TASK STATEMENT:
Go through the material and return every line that contains the string "equation".
===== RECORDED DATA
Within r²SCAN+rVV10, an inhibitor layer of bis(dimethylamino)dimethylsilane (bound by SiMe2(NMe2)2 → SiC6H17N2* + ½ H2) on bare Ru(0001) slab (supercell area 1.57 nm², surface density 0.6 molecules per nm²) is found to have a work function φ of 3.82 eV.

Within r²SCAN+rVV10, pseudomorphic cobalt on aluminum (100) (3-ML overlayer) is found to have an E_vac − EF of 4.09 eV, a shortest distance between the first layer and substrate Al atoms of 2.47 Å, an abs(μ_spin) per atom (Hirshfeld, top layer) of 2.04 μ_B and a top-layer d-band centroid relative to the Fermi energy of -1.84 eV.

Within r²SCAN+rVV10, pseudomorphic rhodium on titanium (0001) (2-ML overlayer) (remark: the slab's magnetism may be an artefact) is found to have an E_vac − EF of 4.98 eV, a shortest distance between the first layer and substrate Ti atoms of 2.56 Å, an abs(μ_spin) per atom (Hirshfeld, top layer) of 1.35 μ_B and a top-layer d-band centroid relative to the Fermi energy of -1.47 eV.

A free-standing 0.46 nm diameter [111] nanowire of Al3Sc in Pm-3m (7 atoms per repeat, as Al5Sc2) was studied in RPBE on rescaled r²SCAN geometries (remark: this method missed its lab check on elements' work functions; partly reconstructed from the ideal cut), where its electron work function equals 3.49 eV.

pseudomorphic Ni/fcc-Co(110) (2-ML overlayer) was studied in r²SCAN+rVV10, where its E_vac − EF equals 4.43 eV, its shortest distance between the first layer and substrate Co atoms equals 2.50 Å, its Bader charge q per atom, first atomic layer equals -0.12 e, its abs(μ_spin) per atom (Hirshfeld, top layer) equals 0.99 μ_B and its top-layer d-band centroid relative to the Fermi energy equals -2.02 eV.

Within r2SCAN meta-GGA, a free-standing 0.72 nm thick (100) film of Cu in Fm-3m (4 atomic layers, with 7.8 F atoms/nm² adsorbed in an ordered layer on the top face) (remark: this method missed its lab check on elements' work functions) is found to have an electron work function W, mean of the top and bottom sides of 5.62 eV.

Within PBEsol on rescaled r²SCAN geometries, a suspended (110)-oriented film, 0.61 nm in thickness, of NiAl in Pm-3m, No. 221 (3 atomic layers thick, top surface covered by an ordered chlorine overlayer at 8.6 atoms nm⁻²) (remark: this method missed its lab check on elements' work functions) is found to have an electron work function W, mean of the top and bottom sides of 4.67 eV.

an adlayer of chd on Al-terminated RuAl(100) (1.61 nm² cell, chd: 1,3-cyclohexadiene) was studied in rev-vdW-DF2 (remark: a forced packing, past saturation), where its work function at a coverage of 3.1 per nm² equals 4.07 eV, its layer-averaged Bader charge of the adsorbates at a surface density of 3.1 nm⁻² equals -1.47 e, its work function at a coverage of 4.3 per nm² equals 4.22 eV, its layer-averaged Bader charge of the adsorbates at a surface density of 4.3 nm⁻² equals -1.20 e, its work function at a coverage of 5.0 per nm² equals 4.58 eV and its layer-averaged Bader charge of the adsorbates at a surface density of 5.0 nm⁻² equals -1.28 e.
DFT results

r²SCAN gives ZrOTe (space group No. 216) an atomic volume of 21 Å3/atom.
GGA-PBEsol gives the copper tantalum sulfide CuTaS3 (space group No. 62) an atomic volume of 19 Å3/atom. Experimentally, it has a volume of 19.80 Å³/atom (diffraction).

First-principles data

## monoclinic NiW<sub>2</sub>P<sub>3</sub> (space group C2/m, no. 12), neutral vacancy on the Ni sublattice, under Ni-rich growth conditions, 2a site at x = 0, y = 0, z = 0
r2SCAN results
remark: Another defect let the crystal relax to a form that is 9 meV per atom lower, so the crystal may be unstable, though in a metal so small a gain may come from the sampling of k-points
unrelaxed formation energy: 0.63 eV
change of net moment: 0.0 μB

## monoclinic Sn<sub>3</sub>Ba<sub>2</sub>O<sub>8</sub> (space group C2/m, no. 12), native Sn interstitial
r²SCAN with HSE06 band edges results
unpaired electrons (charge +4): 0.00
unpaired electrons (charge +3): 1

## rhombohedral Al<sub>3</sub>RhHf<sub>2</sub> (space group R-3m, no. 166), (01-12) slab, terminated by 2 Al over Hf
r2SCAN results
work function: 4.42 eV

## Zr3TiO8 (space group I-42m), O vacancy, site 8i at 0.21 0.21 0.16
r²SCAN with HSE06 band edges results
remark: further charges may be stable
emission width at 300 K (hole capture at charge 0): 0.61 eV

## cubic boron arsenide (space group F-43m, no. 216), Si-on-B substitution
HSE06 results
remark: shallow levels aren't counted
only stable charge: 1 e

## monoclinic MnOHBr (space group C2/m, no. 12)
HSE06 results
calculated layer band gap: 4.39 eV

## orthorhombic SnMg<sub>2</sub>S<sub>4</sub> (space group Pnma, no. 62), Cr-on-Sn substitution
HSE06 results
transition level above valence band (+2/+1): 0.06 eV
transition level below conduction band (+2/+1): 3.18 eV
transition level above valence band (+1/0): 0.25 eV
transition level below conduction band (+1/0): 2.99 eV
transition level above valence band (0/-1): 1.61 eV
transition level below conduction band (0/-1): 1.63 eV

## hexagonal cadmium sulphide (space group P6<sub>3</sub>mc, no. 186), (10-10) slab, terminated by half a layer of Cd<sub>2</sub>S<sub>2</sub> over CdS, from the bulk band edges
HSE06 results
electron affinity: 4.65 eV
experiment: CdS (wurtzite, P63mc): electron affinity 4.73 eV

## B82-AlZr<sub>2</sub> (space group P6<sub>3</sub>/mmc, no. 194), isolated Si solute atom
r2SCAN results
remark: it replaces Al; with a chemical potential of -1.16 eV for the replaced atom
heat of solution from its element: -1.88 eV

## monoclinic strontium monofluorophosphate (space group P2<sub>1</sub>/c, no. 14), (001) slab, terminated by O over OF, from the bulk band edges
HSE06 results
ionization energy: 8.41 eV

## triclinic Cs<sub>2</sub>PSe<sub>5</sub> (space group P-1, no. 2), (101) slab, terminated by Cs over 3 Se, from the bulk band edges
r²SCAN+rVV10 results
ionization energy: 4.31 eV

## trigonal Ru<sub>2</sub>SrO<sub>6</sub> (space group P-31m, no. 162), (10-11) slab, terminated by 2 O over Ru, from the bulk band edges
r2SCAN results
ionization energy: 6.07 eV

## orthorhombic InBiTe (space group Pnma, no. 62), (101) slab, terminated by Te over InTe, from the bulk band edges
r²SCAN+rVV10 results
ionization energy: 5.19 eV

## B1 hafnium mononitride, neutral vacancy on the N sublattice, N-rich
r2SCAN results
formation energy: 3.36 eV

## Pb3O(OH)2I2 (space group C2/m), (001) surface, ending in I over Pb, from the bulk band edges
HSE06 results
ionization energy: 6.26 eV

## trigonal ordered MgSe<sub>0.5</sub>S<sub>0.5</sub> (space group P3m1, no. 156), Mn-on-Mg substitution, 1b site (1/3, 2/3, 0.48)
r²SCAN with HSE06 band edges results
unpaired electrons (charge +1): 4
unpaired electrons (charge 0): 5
==========
===== RECORDED DATA
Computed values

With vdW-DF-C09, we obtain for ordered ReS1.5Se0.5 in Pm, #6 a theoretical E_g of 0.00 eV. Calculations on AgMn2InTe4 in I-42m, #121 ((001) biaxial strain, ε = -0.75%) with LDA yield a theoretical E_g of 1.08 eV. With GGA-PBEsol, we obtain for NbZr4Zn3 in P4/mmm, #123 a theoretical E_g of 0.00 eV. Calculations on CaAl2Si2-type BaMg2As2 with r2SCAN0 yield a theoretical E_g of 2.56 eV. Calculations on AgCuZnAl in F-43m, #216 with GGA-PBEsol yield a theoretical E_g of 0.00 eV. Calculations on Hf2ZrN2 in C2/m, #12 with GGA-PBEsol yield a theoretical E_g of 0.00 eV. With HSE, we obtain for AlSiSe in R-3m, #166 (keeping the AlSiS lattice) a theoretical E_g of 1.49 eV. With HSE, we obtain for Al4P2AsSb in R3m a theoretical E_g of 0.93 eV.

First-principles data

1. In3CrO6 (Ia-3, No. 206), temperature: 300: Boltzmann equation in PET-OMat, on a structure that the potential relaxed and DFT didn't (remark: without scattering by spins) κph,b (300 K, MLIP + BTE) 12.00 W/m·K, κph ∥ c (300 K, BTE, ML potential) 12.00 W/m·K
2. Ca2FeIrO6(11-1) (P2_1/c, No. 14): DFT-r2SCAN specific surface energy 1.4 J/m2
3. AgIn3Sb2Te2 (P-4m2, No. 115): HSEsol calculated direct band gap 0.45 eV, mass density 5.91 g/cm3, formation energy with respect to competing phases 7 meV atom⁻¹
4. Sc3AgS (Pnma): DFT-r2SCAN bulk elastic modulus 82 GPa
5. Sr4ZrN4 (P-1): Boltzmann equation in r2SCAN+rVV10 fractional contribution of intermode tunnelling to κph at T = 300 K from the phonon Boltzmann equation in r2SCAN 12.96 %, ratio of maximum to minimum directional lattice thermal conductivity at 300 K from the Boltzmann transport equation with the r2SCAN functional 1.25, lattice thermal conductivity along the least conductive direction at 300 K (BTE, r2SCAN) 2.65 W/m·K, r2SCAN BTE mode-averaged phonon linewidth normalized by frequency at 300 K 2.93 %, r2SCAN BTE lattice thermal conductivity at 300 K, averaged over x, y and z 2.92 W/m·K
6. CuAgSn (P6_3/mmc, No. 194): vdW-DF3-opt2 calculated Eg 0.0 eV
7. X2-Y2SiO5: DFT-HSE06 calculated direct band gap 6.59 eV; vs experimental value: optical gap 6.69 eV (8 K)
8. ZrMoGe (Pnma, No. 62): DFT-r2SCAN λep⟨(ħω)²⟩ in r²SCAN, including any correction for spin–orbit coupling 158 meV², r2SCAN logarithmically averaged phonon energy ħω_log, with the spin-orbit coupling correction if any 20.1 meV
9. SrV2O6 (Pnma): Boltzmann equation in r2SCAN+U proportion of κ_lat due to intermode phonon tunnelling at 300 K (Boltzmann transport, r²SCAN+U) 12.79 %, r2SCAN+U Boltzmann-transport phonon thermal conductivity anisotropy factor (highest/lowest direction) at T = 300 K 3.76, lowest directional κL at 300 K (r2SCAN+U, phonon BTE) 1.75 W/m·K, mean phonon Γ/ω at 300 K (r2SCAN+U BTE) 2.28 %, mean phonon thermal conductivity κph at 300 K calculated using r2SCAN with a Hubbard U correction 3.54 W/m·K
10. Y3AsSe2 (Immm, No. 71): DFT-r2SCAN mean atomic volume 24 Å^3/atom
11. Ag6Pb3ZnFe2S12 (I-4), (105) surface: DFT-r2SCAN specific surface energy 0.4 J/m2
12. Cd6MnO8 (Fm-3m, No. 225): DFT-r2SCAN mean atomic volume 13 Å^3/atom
==========
EXERCISE RESULT:
1. In3CrO6 (Ia-3, No. 206), temperature: 300: Boltzmann equation in PET-OMat, on a structure that the potential relaxed and DFT didn't (remark: without scattering by spins) κph,b (300 K, MLIP + BTE) 12.00 W/m·K, κph ∥ c (300 K, BTE, ML potential) 12.00 W/m·K
5. Sr4ZrN4 (P-1): Boltzmann equation in r2SCAN+rVV10 fractional contribution of intermode tunnelling to κph at T = 300 K from the phonon Boltzmann equation in r2SCAN 12.96 %, ratio of maximum to minimum directional lattice thermal conductivity at 300 K from the Boltzmann transport equation with the r2SCAN functional 1.25, lattice thermal conductivity along the least conductive direction at 300 K (BTE, r2SCAN) 2.65 W/m·K, r2SCAN BTE mode-averaged phonon linewidth normalized by frequency at 300 K 2.93 %, r2SCAN BTE lattice thermal conductivity at 300 K, averaged over x, y and z 2.92 W/m·K
9. SrV2O6 (Pnma): Boltzmann equation in r2SCAN+U proportion of κ_lat due to intermode phonon tunnelling at 300 K (Boltzmann transport, r²SCAN+U) 12.79 %, r2SCAN+U Boltzmann-transport phonon thermal conductivity anisotropy factor (highest/lowest direction) at T = 300 K 3.76, lowest directional κL at 300 K (r2SCAN+U, phonon BTE) 1.75 W/m·K, mean phonon Γ/ω at 300 K (r2SCAN+U BTE) 2.28 %, mean phonon thermal conductivity κph at 300 K calculated using r2SCAN with a Hubbard U correction 3.54 W/m·K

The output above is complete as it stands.